D’s AAs are basically 5 years behind C++’s unordered_map.
foreach (word; splitter(line)) { dictionary.require(word.idup, 0)++; }
I totally missed that require needs it, too:
dictionary.require(word, idup, 0)++;
With the semantics:
ref V require(K, V, X, T)(ref V[K] aa, X key, T transform, lazy V value)
{
if (V* result = key in aa) return *result;
K k = transform(key);
assert(k == key);
return aa[k] = value();
}
Except that there’s only one lookup.
For completeness, the semantics for update:
void update(K, V, X : K, T, C, U)(ref V[K] aa, X key, scope T transform, scope C create, scope U update)
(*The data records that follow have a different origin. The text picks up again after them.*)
Lattice="11.0829 0 0 5.5415 9.5981 0 0 0 25.2529" pbc="T T F"
Pt 1.386 0.799 1.996
Pt 4.156 0.799 1.996
Pt 6.927 0.799 1.996
Pt 9.698 0.799 1.996
Pt 2.771 3.199 1.996
Pt 5.542 3.199 1.996
Pt 8.312 3.199 1.996
Pt 11.083 3.199 1.996
Pt 4.156 5.599 1.996
Pt 6.927 5.599 1.996
Pt 9.698 5.599 1.996
Pt 12.469 5.599 1.996
Pt 5.542 7.998 1.996
Pt 8.312 7.998 1.996
Pt 11.083 7.998 1.996
Pt 13.853 7.998 1.996
Pt 2.771 1.6 4.258
Pt 5.542 1.6 4.258
Pt 8.312 1.6 4.258
Pt 11.083 1.6 4.258
Pt 4.156 4 4.258
Pt 6.927 4 4.258
Pt 9.698 4 4.258
Pt 12.469 4 4.258
Pt 5.542 6.399 4.258
Pt 8.312 6.399 4.258
Pt 11.083 6.399 4.258
Pt 13.853 6.399 4.258
Pt 6.927 8.799 4.258
Pt 9.698 8.799 4.258
Pt 12.469 8.799 4.258
Pt 15.239 8.799 4.258
Pt 0.007 -0.001 6.511
Pt 2.759 0.006 6.512
Pt 5.532 0.002 6.508
Pt 8.303 0.006 6.515
Pt 1.389 2.394 6.511
Pt 4.156 2.404 6.509
Pt 6.907 2.388 6.497
Pt 9.712 2.391 6.495
Pt 5.55 4.795 6.521
Pt 8.313 4.822 6.497
Pt 11.073 4.804 6.515
Pt 13.852 4.801 6.501
Pt 6.923 7.196 6.508
Pt 9.691 7.205 6.509
Pt 12.459 7.204 6.494
Pt 15.237 7.199 6.5
Pt 8.303 3.204 8.63
Pt 9.672 0.694 8.769
Pt 1.399 0.791 8.847
Pt 4.139 0.796 8.791
Pt 6.875 0.762 8.842
Pt 2.784 3.205 8.789
Pt 5.482 3.191 8.831
Pt 11.163 3.275 8.771
Pt 4.15 5.6 8.788
Pt 12.483 5.637 8.784
Pt 6.902 5.653 8.832
Pt 9.704 5.663 8.842
Pt 5.54 7.982 8.789
Pt 8.306 8.013 8.79
Pt 11.064 8.009 8.795
Pt 13.826 7.966 8.784
Cu 8.375 1.743 10.679
Cu 10.907 1.7 10.669
Cu 7.091 3.902 10.667
Cu 9.602 3.871 10.68

A slab (Cu4Pt64), relaxed in RPBE with the first 32 atoms held:
68
Lattice="11.2939 0 0 5.6469 9.7808 0 0 0 25.7336" pbc="T T F"
Pt 1.412 0.815 2.034
Pt 4.235 0.815 2.034
Pt 7.059 0.815 2.034
Pt 9.883 0.815 2.034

if (is(typeof(create()) : V)
&& is(typeof(transform(key)) == K)
&& (is(typeof(update(aa[K.init])) : V) || is(typeof(update(aa[K.init])) == void))
)
{
if (V* result = key in aa)
{
static if (is(typeof(update(aa[K.init])) == void))
update(*result);
else
*result = update(*result);
return;
}
K k = transform(key);
assert(k == key);
aa[k] = create();
}
Except that there’s only one lookup.
There is another deficiency with update - we can't read an existing value when the key exists, e.g. to increment it (whilst also handling the case of a missing key, without a double lookup). Perhaps an API like this could solve both problems, though it probably can't be @safe:
auto l = aa.lookup(key);
if (l) // if key exists
l.value++;
else
{
l.key = key.idup;
l.value = someValue;
}
we can't read an existing value when the key exists
Sorry, that's wrong and the object docs are wrong too, I'll make a fix.
Update: It was fixed in August here: https://github.com/dlang/dmd/commit/05ed167ae68#diff-997a4ab4cefafe10e1cf54cbeb98a31adb885efad94c0889b819cb54ecd375f2L3633-R3549.